• Selected extract:
-=-=-
One-Handed Provider
 
From: bernhard1848@att.net
 
One-Handed Provider:  
 
“Vann Jasper (Jap) McArthur, son of William Odum McArthur and Mary Ann Vann, was born 19 February 1846 in the Red Hill community, Taylors Bridge Township, Sampson County [North Carolina]. Jap grew up on the farm and attended local subscription schools. He enlisted in Company F, 20th [North Carolina] Regiment, Sampson County, on 9 May 1861 when he was only 15 years old. He had the bone shattered by gunfire in his lower right arm while fighting in Virginia, and was given six weeks at home to recuperate. A few months later while crossing a stone fence at Fox’s Gap, Maryland, his gun accidentally discharged and blew away his left hand, and he was discharged 21 February 1863.
 
In the spring of 1864, the school having closed at Warsaw, Jap returned home. Catherine (Cattie) Boney, his stepsister, born 24 April 1848, also returned home from Greensboro Female College, which had burned. This threw Jap and Cattie together again and rekindled the “puppy love” they previously had for each other. Cattie’s mother soon detected the feeling between them and devised every possible means to keep them apart. Things became so strict that Jap and Cattie, living in the same house, communicated by writing notes to each other and leaving them in a certain hollow-place in a fence post. Cattie’s mother didn’t want them to marry because she believed Jap, with no left hand, would be a poor provider.
 
Finally, the young pair decided to get married in spite of her mother, and Jap bought the license. They set a certain night to run away together, but Cattie slept through the planned midnight departure. The next night, she tied a string to her toe, draped the end out the window, and a midnight tug by Jap led to a successful getaway. They were married about one o’clock in the morning, 9 June 1864, she sixteen and he eighteen years of age. Jap eventually inherited some 700 acres from his father’s estate. They built a house that is still standing…and started raising children, livestock and crops. Jap learned land surveying…and practiced this profession and farmed during his early years. Jap was appointed postmaster at Clinton [NC] on 12 October 1906 and served until his sudden death on 12 March 1914. On one occasion, Jap’s post office records were out of balance by one cent. He worked all  night to find and correct the mistake.”
-=-=-
• Task brief: Using the account of Vann Jasper (Jap) McArthur, explain in one or two sentences why Cattie's mother opposed her marrying Jap.

• Dataset:
-=-=-
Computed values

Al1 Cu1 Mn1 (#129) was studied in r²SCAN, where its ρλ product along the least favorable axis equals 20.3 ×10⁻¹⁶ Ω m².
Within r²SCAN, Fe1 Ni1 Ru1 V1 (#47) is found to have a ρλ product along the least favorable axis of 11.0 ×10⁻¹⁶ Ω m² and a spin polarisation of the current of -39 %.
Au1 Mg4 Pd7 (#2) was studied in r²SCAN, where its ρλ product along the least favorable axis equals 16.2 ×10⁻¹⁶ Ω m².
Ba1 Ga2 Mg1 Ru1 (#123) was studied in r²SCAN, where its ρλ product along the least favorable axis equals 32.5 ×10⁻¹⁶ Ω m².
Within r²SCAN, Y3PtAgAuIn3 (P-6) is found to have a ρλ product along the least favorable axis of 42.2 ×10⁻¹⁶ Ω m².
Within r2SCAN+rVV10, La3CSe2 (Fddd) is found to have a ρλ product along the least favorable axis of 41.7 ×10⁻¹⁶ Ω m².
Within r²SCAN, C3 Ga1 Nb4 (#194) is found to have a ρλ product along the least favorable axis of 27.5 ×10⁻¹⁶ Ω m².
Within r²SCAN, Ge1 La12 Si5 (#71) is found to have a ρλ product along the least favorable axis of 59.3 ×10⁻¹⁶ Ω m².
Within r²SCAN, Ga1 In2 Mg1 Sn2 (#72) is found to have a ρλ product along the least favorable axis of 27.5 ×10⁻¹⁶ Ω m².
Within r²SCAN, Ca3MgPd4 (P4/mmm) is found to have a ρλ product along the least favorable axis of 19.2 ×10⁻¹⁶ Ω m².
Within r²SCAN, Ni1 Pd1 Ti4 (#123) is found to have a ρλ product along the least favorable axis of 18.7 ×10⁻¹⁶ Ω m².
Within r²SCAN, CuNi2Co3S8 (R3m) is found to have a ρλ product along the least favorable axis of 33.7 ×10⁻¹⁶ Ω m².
-=-=-
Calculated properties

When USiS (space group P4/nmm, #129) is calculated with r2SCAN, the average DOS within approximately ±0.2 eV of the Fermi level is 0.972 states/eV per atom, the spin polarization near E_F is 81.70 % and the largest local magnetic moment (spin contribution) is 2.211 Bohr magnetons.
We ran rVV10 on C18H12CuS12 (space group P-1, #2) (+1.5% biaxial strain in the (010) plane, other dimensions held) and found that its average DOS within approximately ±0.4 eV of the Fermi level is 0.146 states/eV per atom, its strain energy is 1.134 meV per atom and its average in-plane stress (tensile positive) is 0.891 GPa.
-=-=-
• Exercise output: Cattie's mother didn't want them to marry because she believed that Jap, who had no left hand, would be a poor provider.